Speaker
Description
As structured interpolation of transfer functions has been proven to be effective in the setting of structured linear and bilinear systems, we are aiming for a similar structure-preserving model order reduction approach for quadratic-bilinear systems, e.g., for quadratic-bilinear mechanical systems \begin{align} \begin{aligned} 0 & = M\ddot{q}(t) + D\dot{q} + Kq(t)\ & \quad{}+{} H_{\mathrm{vv}}(\dot{q}(t) \otimes \dot{q}(t)) + H_{\mathrm{vp}}(\dot{q}(t) \otimes q(t)) + H_{\mathrm{pv}}(q(t) \otimes \dot{q}(t)) + H_{\mathrm{pp}}(q(t) \otimes q(t))\ & \quad{}-{} \sum_{j = 1}^{m} N_{\mathrm{p}, j}q(t)u(t) - \sum_{j = 1}^{m} N_{\mathrm{v}, j}\dot{q}(t)u(t) - B_{\mathrm{u}}u(t),\ y(t) & = C_{\mathrm{p}}q(t) + C_{\mathrm{v}}\dot{q}(t), \end{aligned} \end{align} with appropriately sized matrices.

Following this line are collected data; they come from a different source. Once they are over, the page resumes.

compound & space group & case & functional & remark & result \\
\hline
cuspidine (Ca$_4$Si$_2$O$_7$F$_2$) & - & sulfur replacing fluorine & ML-r2SCAN with HSE06 band edges & further charges may be stable & transition level above valence band (0/-1) 2.24 eV \\
Mo1 N4 V3 & P$\bar{6}$m2 & - & ML-r²SCAN & - & plasma frequency 3.73 eV \\
Au1 Ba3 Pt2 Sr2 Tb4 & P$\bar{4}$m2 & - & ML-r²SCAN & - & plasma frequency 2.01 eV \\
amorphous La47Zr42Ge11 oxide & - & - & ML-r²SCAN & a learned potential made the glass & static dielectric constant 22.6 \\
Mg1 Mo1 O4 Sc1 & P2$_1$ & - & ML-r2SCAN+U & - & bulk modulus 167 GPa \\
melt-quenched amorphous SiAlON (37.3 at.% Si, 2.8 at.% Al, 22.2 at.% O and 37.7 at.% N) & - & - & ML-r2SCAN with HSE06's shift & a learned potential made the glass; this method failed a lab check & predicted Tauc gap 4.98 eV \\
SrCu$_2$O$_2$ (101)/potassium sulfate (100) heterojunction, coincidence cell 2 & - & - & ML-r2SCAN+rVV10 with HSE06 band edges & - & valence offset (film less substrate) 3.14 eV \\
β-In0.5Ga1.5O3/β-Ga2O3 on β-Ga2O3(001) & - & - & an ML model of a dielectric-dependent hybrid + SOC & this method failed a lab check & electron barrier from the first layer into the second 0.34 eV \\
Al2 Si1 Te1 & I$\bar{4}$2d & - & ML-r2SCANh & - & static permittivity 11.7 \\
In4 Ra1 Se7 & C2/c & - & ML-r2SCAN, with PBEsol+U's ε∞ & - & static permittivity 12.4 \\
Al1 Cu1 Ga2 Sr1 & I$\bar{4}$m2 & - & ML-HSE & - & predicted band gap 0.00 eV \\
amorphous Ge29Sn8Te25Se38 & - & - & ML-r2SCAN with HSE06's shift & a learned potential made the glass; this method failed a lab check & predicted Tauc gap 0.76 eV \\
FeTa/amorphous silica stack & - & - & ML-r²SCAN & a learned potential made the glass; this method failed a lab check & effective work function 4.03 eV \\
magnesium scandium sulfide (100)/barium metaniobate (010) heterojunction & - & - & ML-r2SCAN+rVV10 with HSE06 band edges & - & valence offset (film less substrate) 2.03 eV \\
copper (111)–monolayer α-In$_2$Se$_3$ (tetrahedral indium down) interface & - & - & ML-r2SCAN+rVV10 with HSE06 band edges & this method failed a lab check & electron barrier 0.28 eV \\
In2 Sb1 Zr1 (110) surface & P4mm & - & an ML model of the study of adsorption in HSE06+D4 (starting from r2SCAN's structures) & - & adsorption energy of S by HSE06+D4 -1.93 eV \\
indium (101)–monolayer tungsten diselenide interface & - & - & ML-r2SCAN+rVV10 & - & unrelaxed work of separation 0.39 J/m² \\
NdCuW2O8 & P-1 & (10-1) surface & ML-r2SCAN+rVV10 & - & surface energy 0.76 J/m2 \\
P2 Te1 & C2/m & - & ML-r2SCAN+rVV10 & - & predicted band gap 0.00 eV \\
Co1 Fe8 Mg3 Mn1 N3 Rh4 & P1 & - & ML-r²SCAN & - & bulk modulus 164 GPa \\
PrICl2 & P21/m & - & ML-r2SCAN+rVV10 & - & hole mass 1.45 m_e \\
Au(001) on Mo-ended Mo2B(001) (CuAl2 structure) & - & - & ML-r2SCAN+rVV10 & this method failed a lab check & work of separation 3.93 J/m² \\
CsAg2VSe2S2 & P2 & - & ML-r²SCAN & without LO-TO splitting & top optical phonon 425 cm-1 \\
Ta12AgRh14Au7 & Cmmm & - & ML-r²SCAN & - & bulk modulus 211 GPa \\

Predictions of a model fitted to DFT for materials that may not exist.

formula  space group  case  method  remark  result
K3AgMnCl6  R-3c  -  ML-r²SCAN+U+rVV10  -  highest zone-center longitudinal optical phonon frequency 251 1/cm
SnGeSiS6  P-1  -  ML-r²SCAN+rVV10  -  Young's modulus of elasticity 32 GPa
SrGe3Te4  Pm  -  ML-r²SCAN+rVV10 and r²SCAN  -  maximum shear piezoelectric coefficient d 83 pC/N
Be₂Ge₂AsP₃  C2  Ag_{Ge} defect, growth conditions most conducive to defect formation  ML-r²SCAN with HSE06 band edges  further charges may be stable  formation energy E_f of the defect with charge 0 for a Fermi level at the top of the valence band 2.5 eV
C₂₂H₃₈O₆  P1  -  ML-r²SCAN  -  highest LO frequency of the IR-active modes 3255 1/cm
LaAuRuO4  Pbam  at 300 K  ML-r²SCAN  -  heat-capacity-weighted mean anharmonic linewidth relative to frequency (%) 1.9
junction between AlAs and AlₓGa₁₋ₓP (x = 0.8125), coherently strained to (001)-oriented GaAs  -  -  ML-HSE06 with spin–orbit coupling  -  predicted band gap E_g of Al₀.₈₁₂₅Ga₀.₁₈₇₅P 1.9 eV
PaAlSe₄  C2/m  temp. 300 K  ML-r²SCAN+rVV10  -  median mean free path of heat-carrying phonons 47 nm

Within ML-r²SCAN, the (010) face of Ir$_{2}$RuPd$_{3}$Ge$_{3}$ (Amm2) is found to have a work function φ of 4.77 eV.

Within ML-r²SCAN, BeNaSb (P6$_{3}$/mmc) (remark: without LO-TO splitting) is found to have a highest phonon wavenumber at q = 0 (without LO–TO splitting) of 547 cm⁻¹.

the junction between AlAs$_{0.625}$P$_{0.1875}$Sb$_{0.1875}$ and Si$_{0.25}$Ge$_{0.75}$, strained to Si$_{0.0625}$Ge$_{0.9375}$ (001) was studied in ML-HSE06+SOC (remark: this method failed a lab check), where its conduction band lineup (Si$_{0.25}$Ge$_{0.75}$ measured from AlAs$_{0.625}$P$_{0.1875}$Sb$_{0.1875}$) equals 0.08 eV.

an In(101) coating on Ti$_{2}$N(110) was studied in ML-r2SCAN+rVV10 (remark: this method failed a lab check), where its work of separation W$_{sep}$ equals 2.59 J m-2.

Within ML-r2SCAN+rVV10, CeKGeSe$_{4}$ (P2$_{1}$) is found to have a modulus of rigidity (G) of 13.3 GPa.

Mg8Zn4As6S3 (Cm) was studied in ML-HSE, where its predicted bandgap equals 1.68 eV.

Within ML-r2SCAN+U, the (010) surface of CuWF6 (P-1) (from the bulk band edges) is found to have an ionization potential of 6.50 eV.

Within ML-r²SCAN, Pb$_{11}$Ba$_{3}$ (Immm) is found to have a formation energy from the elements of -0.40 eV per atom.

47.9ZnO–30.2SnO$_{2}$–17.7BaO–4.2Ga$_{2}$O$_{3}$ glass (mol%) was studied in ML-r2SCAN+rVV10 (remark: a learned potential made the glass), where its mass density ρ$_{m}$ equals 5.87 g/cc.

Within ML-r2SCAN+rVV10, cubic MgS(100) with a cubic RbI(110) overlayer, fit 2 (remark: this method failed a lab check) is found to have a work of separation W$_{sep}$ of 0.19 J m-2.

Within ML-HSE06+SOC, the junction between Hg$_{0.5625}$Zn$_{0.4375}$S$_{0.3125}$Te$_{0.6875}$ and In$_{0.25}$Ga$_{0.75}$As$_{0.25}$Sb$_{0.75}$, strained to GaSb (001) (remark: this method failed a lab check) is found to have a conduction band lineup (In$_{0.25}$Ga$_{0.75}$As$_{0.25}$Sb$_{0.75}$ measured from Hg$_{0.5625}$Zn$_{0.4375}$S$_{0.3125}$Te$_{0.6875}$) of 0.24 eV.

A dilute Sn dopant in palladium (Pd) (I4/mmm) was studied in ML-r²SCAN, where its ΔH$_{sol}$ (elemental solute reference) equals -2.02 eV.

So far, there are quite different frameworks for interpolation of unstructured systems in the literature, e.g., based on symmetric or regular transfer functions. We will develop reasonable generalizations of those transfer functions to the structured system case, which can then be used in a structure-preserving interpolation framework.